*Exercises to complete*.
1. According to the text on presenting statistical data, why should the needed libraries be imported first, even though this could be done later? Explain in one or two sentences.
2. Which libraries does pylab import into the current environment, as stated in the text on presenting statistical data?

*Document passage*.
========

Basic Principles

Show different ways to present statistical data.

This script is written in MATLAB or IPpython style, to show how best to use Python interactively. Note than in IPython, the show() commands are automatically generated. The examples contain:

  • scatter plots
  • histograms
  • KDE
  • errorbars
  • boxplots
  • probplots
  • cumulative density functions
  • regression fits

Author: thomas haslwanter, March-2015

Getting things ready

First, import the libraries that you are going to need. You could also do that later, but it is better style to do that at the beginning. pylab imports the numpy, scipy, and matplotlib.pyplot libraries into the current environment

In [21]:
%pylab inline

import scipy.stats as stats
import seaborn as sns
sns.set_context('notebook')

========

*Collected material*.

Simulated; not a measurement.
{"formula": "K4NaNp3O8", "space_group": "R-3m", "property": "magnetic ground state among collinear orders", "method": {"name": "r²SCAN+U (U = 1 eV on Np)", "program": "dft", "known_error": "Our tests don't give its error for the magnetic order of a compound of Np or Pu, and it can choose the wrong order, or give one to a crystal that really has none."}, "notes": ["The moments are spins alone, and a site's is that within a sphere whose radius is about 0.4 of its atom's shortest bond.", "A label such as O2 counts that element's sites, in the structure's order.", "The values with spin–orbit coupling rest on a further run, with no atom moved and the spins started along c. All the others leave it out. A small change in an actinide's spin doesn't show that the coupling matters little.", "The polarisation is averaged over about 0.1 eV.", "The moments on neptunium are the spins alone, without the orbital moment, which opposes the spin and is usually as large or larger. The real moments on neptunium, and their order, may be quite different, or they may vanish.", "The ground state's two gaps alone don't show whether spin–orbit coupling has inverted the bands."], "caution": "Some of these results are doubtful; see the notes after them.", "structure": {"cell": {"a": 7.088, "c": 18.58}, "sites": [["K", "3a", 0, 0, 0], ["K", "9e", 0.5, 0, 0], ["Na", "3b", 0, 0, 0.5], ["Np", "9d", 0.5, 0, 0.5], ["O", "6c", 0, 0, 0.2328], ["O", "18h", 0.1534, 0.8466, 0.104]], "relaxed_in": "r²SCAN+U (U = 1 eV on Np)", "starting_structure": "a calculated one from the Alexandria database"}, "values": {"magnetic_order": "ferromagnetic", "kind_of_order_is_decided_in_this_method": false, "net_moment_μB_per_formula_unit": 10.0, "magnetisation_T": 0.43, "site_moments_μB": {"Np": 2.9, "O2": -0.04}, "spin_polarisation_at_fermi_level_percent": 100, "whole_band_gap_of_the_insulating_spin_eV": 4.63, "with_spin_orbit": {"sizes_of_spin_moments_μB": {"Np": 2.75}, "net_spin_moment_μB_per_formula_unit": 9.59}, "without_it_on_the_same_k_points": {"sizes_of_spin_moments_μB": {"Np": 2.9}, "net_spin_moment_μB_per_formula_unit": 10.0}, "list_of_orders": [{"order": "parallel spins", "energy_meV_per_magnetic_atom": 0}, {"order": "spins opposed in none of the Np–Np pairs at 3.54 Å and all at 6.52 Å", "energy_meV_per_magnetic_atom": 0.1}, {"order": "spins opposed in 1/3 of the Np–Np pairs at 3.54 Å and 1/3 at 6.52 Å", "energy_meV_per_magnetic_atom": 18.2}, {"order": "spins opposed in 1/3 of the Np–Np pairs at 3.54 Å and 5/6 at 6.52 Å", "energy_meV_per_magnetic_atom": 18.3}]}, "ground_state": {"method": "r²SCAN+U", "program": "dft", "energy_above_hull_meV_per_atom": 41}, "notes_on_the_results": {"notes": ["By their coarse meshes of k-points, the list's energies can be several meV off.", "The magnetic order is undecided, since the lowest states are too close to rank with confidence. One of them has a net moment of 4.0 μB per formula unit, and the values are for another.", "This is the lowest state found from nine collinear starts. The list's distances and energies, per Np, are from rougher runs with fewer k-points, on the structure relaxed from parallel spins. The list leaves out further states, from +34 up.", "The electrons with a U may settle in several states, and this is the lowest that a search found in this cell. A run that starts from free atoms' orbitals, with high parallel spins, ends instead in another metallic state. That lies 34 meV per atom above the lowest state that a search of the orbitals finds, with both on a starting guess that a learned potential had relaxed and DFT hadn't.", "It is a half-metal, with its gap in the minority spin.", "The crystal comes out as a metal with its U, which suits insulators: a U favours moments, and an order of charges or orbitals that would open a gap can be missed."]}}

========

*Answers to the exercises*.
1. The libraries could also be imported later, but importing them at the beginning is better style.

2. numpy, scipy, and matplotlib.pyplot